Michael Borovetz Pleads Guilty in Poker-Funding Michigan Airport Scam Case
Pennsylvania poker player Michael Borovetz has pled guilty in a Michigan courtroom to a single count of theft by false pretenses in connection with a long-running panhandling routine that resulted in Borovetz’s arrest in Detroit in August.
Borovetz’s arrest was in connection with one of an allegedly innumerable series of episodes involving his approaching strangers at airports, claiming hardship, and asking for small loans, which ended up never being repaid. Borovetz then used the borrowed funds to fund his poker travels. Borovetz had been arrested multiple times in various jurisdictions for the same sort of scams, and was again arrested at a suburban Detroit airport after authorities were tipped off that he was scheduled for a stopover at the facility.
As noted previously, Borovetz had been tagged on a single site (Scambook) for having pulled his routine on at least 43 separate instances, and it’s likely that that number represents only a small percentage of the number of times he pulled the wayward traveler routine on unsuspecting fellow travelers. Borovetz has been arrested frequently for the same scam, having been convicted or received a plea deal in 13 separate US states. (Whether or not Michigan represents a 14th state or is a repeat plea deal/conviction hasn’t been clarified.)
In this latest matter, Borovetz actually pled guilty in conjunction with a disposition hearing on October 3rd, roughly five weeks ago, but news of the plea deal emerged just recently. Borevetz had initially been bound over for trial after being unable to post 10 percent, or $10,000, of the $100,000 bond set in the case. Following the plea’s acceptance, he was also referred to probation for a pre-sentencing report.

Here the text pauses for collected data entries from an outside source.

Calculated properties

formula	space group	case	theory	remark	result
Lu$_{2}$O$_{3}$(0001) surface	R$\bar{3}$c, #167	9.8 Å film	HSE06 hybrid DFT	-	nearest-neighbor distance averaged over all atoms 2.121 angstrom; film thickness t from the outermost nuclear positions 8.560 angstrom; shortest interatomic distance 2.018 angstrom
Co$_{3}$Si(010) surface	Cmcm, #63	7.3 Å film	PBEsol+DMFT	-	max. long-lived d moment (PM state) 1.679 μB; largest instantaneous d-electron local moment 1.877 μB
AlNbCN	P3m1, #156	-	r²SCAN+rVV10	-	density of states within about 0.4 eV of the Fermi energy 0.157 states/eV per atom
wurtzite MgTe	P6$_{3}$mc, #186	point defect Ir$_{Mg}$, 4.17% Ir	DFT-LDA	-	cell spin magnetic moment 3 μB; maximum local spin moment 1.704 μB
Ga$_{2}$Al$_{4}$N$_{3}$As$_{3}$	P3m1, #156	point defect Hg$_{Al}$ (next to 4 As), 1 in 12	r²SCAN+SOC	-	density of states within about 0.4 eV of the Fermi energy 0.110 states/eV per atom
Ca2PtAu	P4/mmm	-	r2SCAN meta-GGA	-	calculated band gap 0.00 eV
La$_{2}$PTe	R3m, #160	neutral point defect V$_{P}$, 28-atom cell	HSE06 hybrid DFT	-	density of states within about 0.4 eV of the Fermi energy 0.468 states/eV per atom
Fe$_{2}$CoNi$_{4}$	R3m, #160	-	DFT (PBEsol)	-	formation energy 0.01 eV/atom
Ta$_{2}$Nb$_{2}$V$_{3}$C$_{7}$	R$\bar{3}$m, #166	point defect Pb$_{V}$ (site 2 of 2), 16.7% Pb	r2SCAN meta-GGA	-	density of states within about 0.4 eV of the Fermi energy 0.411 states/eV per atom
Zr$_{3}$Pt$_{2}$NiGe$_{3}$	Imm2, #44	-	MACE-MPA-0 (machine-learned potential)	-	shear modulus (VRH average) 60.58 GPa; VRH-averaged elastic modulus E 161.8 GPa; maximum zone-centre vibrational frequency of the computational cell 222.5 cm^-1; Poisson's ratio (Voigt–Reuss–Hill average) 0.335; speed of sound (longitudinal, polycrystalline) 5.167 km s⁻¹; speed of sound (shear waves, polycrystal) 2.573 km s⁻¹
Sr3IrO6	C2/m	-	HSE06 hybrid DFT	-	net magnetization 0.30 μB per atom
zircon-type LuVO$_{4}$(100) surface	I4$_{1}$/amd, #141	10.5 Å film	DFT (PBEsol)	-	E$_{vac}$ − E$_{VBM}$ 7.39 eV
WB	C2/c, #15	point defect Br$_{B}$, 1 in 14	N12	-	density of states within about 0.4 eV of the Fermi energy 0.395 states/eV per atom
Mg$_{2}$LaTaN$_{4}$	Pmn2$_{1}$, #31	-	DFT (PBEsol)	-	calculated largest E$_{g}$ near the Fermi energy 2.258 eV; calculated HOMO-LUMO gap 2.258 eV
SrO$_{4}$Cl$_{2}$	Ccce, #68	ultrathin sheet, 1 layer	HSEsol	-	electron affinity 0.99 eV
NbMoSn$_{2}$S$_{8}$	Pmm2, #25	neutral point defect Nb$_{Sn}$ (site 2 of 2), 24-atom cell, from the pure elements	rVV10	-	ΔE$_{f}$ -2.20 eV
Zr$_{6}$AuAg	I4/mmm, #139	neutral point defect V$_{Zr}$ (next to 12 Zr), 32-atom cell, from the pure elements	r2SCAN meta-GGA	-	ΔE$_{f}$ 3.41 eV
TaNb$_{2}$Co$_{9}$	R$\bar{3}$m, #166	-	DFT (PBEsol)	-	a-axis lattice constant 5.092 angstrom; c-axis lattice parameter 18.50 angstrom; mass per unit volume 10.76 g/cm^3; nearest-neighbor distance averaged over all atoms 2.459 angstrom; shortest interatomic distance 2.403 angstrom
Ni$_{6}$SiS$_{2}$(100) surface	I4mm, #107	6.9 Å film	HISS	-	calculated band gap 0.00 eV
CsBiN(110) surface	C2/m, #12	9.2 Å film	HSE06 hybrid DFT	doubtful: it includes the strain energy of another functional's geometry	specific surface energy 0.16 J m-2
Pt$_{5}$Cu$_{2}$Ga(100) surface	Pbam, #55	13.4 Å film	r²SCAN+SOC	-	density of states within about 0.2 eV of the Fermi energy 0.660 states/eV per atom
Ge4S2SeTe	R3m	neutral Se-on-Te antisite, 32-atom cell, from the pure elements	SCAN+rVV10	doubtful: it includes the strain energy of another functional's geometry	ΔE$_{f}$ -0.36 eV
TiTa$_{2}$Nb$_{2}$C$_{4}$	Cm, #8	-	r2SCAN meta-GGA	-	mass per unit volume 9.754 g/cm^3; nearest-neighbor distance averaged over all atoms 2.096 angstrom; a-axis lattice constant 9.904 angstrom; unit-cell edge length b 4.468 angstrom; c-axis lattice parameter 7.003 angstrom; β angle of the conventional unit cell 135.0 °
FePt$_{2}$Ni	P4mm, #99	point defect Al$_{Fe}$, 1 in 8	DFT (PBEsol)	-	density of states within about 0.4 eV of the Fermi energy 1.116 states/eV per atom; spin polarization near the Fermi level -25.43 %; cell spin magnetic moment 27.07 μB; maximum local spin moment 2.844 μB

The case docket shows that Borovetz’s next scheduled court appearance is at 9 am on December 12th, 2019, when he is due to be sentenced. Having already spent many weeks behind bars, and despite the ongoing recidivist nature of his offenses, it’s quite possible he will receive a time-served sentence in accordance with the probation. Whether the victim in the case that resulted in his arrest has been compensated remains unknown. Borovetz himself has blamed untreated gambling addiction for his problems, but whether he has sought treatment for such an addiction remains publicly unknown.
One interesting note from the court docket is that at first, Borovetz refused to enter either a guilty or not-guilty plea. Instead, he stood mute in court, with (presumably) a publicly appointed defense attorney than required by statute to enter a not-guilty plea on his behalf.